__REQUIRED WORK__. Output the entire listing without altering anything.

--- EXTRACTED ENTRIES Enclosed Below ---

With r2SCAN meta-GGA, we obtain for La4Pd12Si [Im-3m] an electron occupation of the 5d subshell per lanthanum atom of 2.0, a centre of gravity of the occupied La 5d states with respect to the Fermi energy of -3.42 eV, an electron occupation of the 4f subshell per lanthanum atom of 0.2, a centre of gravity of the occupied La 4f states with respect to the Fermi energy of -2.98 eV, an electron occupation of the 4d subshell per palladium atom of 9.3 and a centre of gravity of the occupied Pd 4d states with respect to the Fermi energy of -3.38 eV.

Calculations on CaPdAu3 [Cmcm] with r2SCAN meta-GGA yield an imaginary part of the interband dielectric function at 0.5 eV of 45, an imaginary part of the interband dielectric function at 0.75 eV of 33, an imaginary part of the interband dielectric function at 1 eV of 36, an imaginary part of the interband dielectric function at 1.25 eV of 26, an imaginary part of the interband dielectric function at 1.5 eV of 23 and an imaginary part of the interband dielectric function at 2 eV of 15.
First-principles data

1. Li2AgTaSe2S2 (space group #42): HSE06 theoretical E_g (direct) 2.852 eV
2. V6C3N (space group #146): r²SCAN mass per unit volume 5.854 g/cm^3, mean nearest-neighbour (NN) spacing 1.981 Å, unit-cell edge length a 5.031 Å, cell length c 13.81 Å, average nearest-neighbor distance at the 4-coordinate V site 2.026 Å
3. La2NiGaO6 (space group #12), antiferromagnetic order between adjacent (110) planes: PBEsol mean atomic volume 11.5 Å3/atom
4. BeCd5S4Te2 (space group P3m1): r²SCAN second-order elastic constant C33 101.9 GPa, second-order elastic constant C44 14.07 GPa, ν_VRH 0.355, longitudinal sound velocity v_l (polycrystalline) 3.976 km s⁻¹, polycrystalline transverse sound velocity 1.887 km s⁻¹, Θ_D (elastic) 212.0 K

--- End of Enclosed EXTRACTED ENTRIES ---

__RESPONSE AREA__.
With r2SCAN meta-GGA, we obtain for La4Pd12Si [Im-3m] an electron occupation of the 5d subshell per lanthanum atom of 2.0, a centre of gravity of the occupied La 5d states with respect to the Fermi energy of -3.42 eV, an electron occupation of the 4f subshell per lanthanum atom of 0.2, a centre of gravity of the occupied La 4f states with respect to the Fermi energy of -2.98 eV, an electron occupation of the 4d subshell per palladium atom of 9.3 and a centre of gravity of the occupied Pd 4d states with respect to the Fermi energy of -3.38 eV.

Calculations on CaPdAu3 [Cmcm] with r2SCAN meta-GGA yield an imaginary part of the interband dielectric function at 0.5 eV of 45, an imaginary part of the interband dielectric function at 0.75 eV of 33, an imaginary part of the interband dielectric function at 1 eV of 36, an imaginary part of the interband dielectric function at 1.25 eV of 26, an imaginary part of the interband dielectric function at 1.5 eV of 23 and an imaginary part of the interband dielectric function at 2 eV of 15.
First-principles data

1. Li2AgTaSe2S2 (space group #42): HSE06 theoretical E_g (direct) 2.852 eV
2. V6C3N (space group #146): r²SCAN mass per unit volume 5.854 g/cm^3, mean nearest-neighbour (NN) spacing 1.981 Å, unit-cell edge length a 5.031 Å, cell length c 13.81 Å, average nearest-neighbor distance at the 4-coordinate V site 2.026 Å
3. La2NiGaO6 (space group #12), antiferromagnetic order between adjacent (110) planes: PBEsol mean atomic volume 11.5 Å3/atom
4. BeCd5S4Te2 (space group P3m1): r²SCAN second-order elastic constant C33 101.9 GPa, second-order elastic constant C44 14.07 GPa, ν_VRH 0.355, longitudinal sound velocity v_l (polycrystalline) 3.976 km s⁻¹, polycrystalline transverse sound velocity 1.887 km s⁻¹, Θ_D (elastic) 212.0 K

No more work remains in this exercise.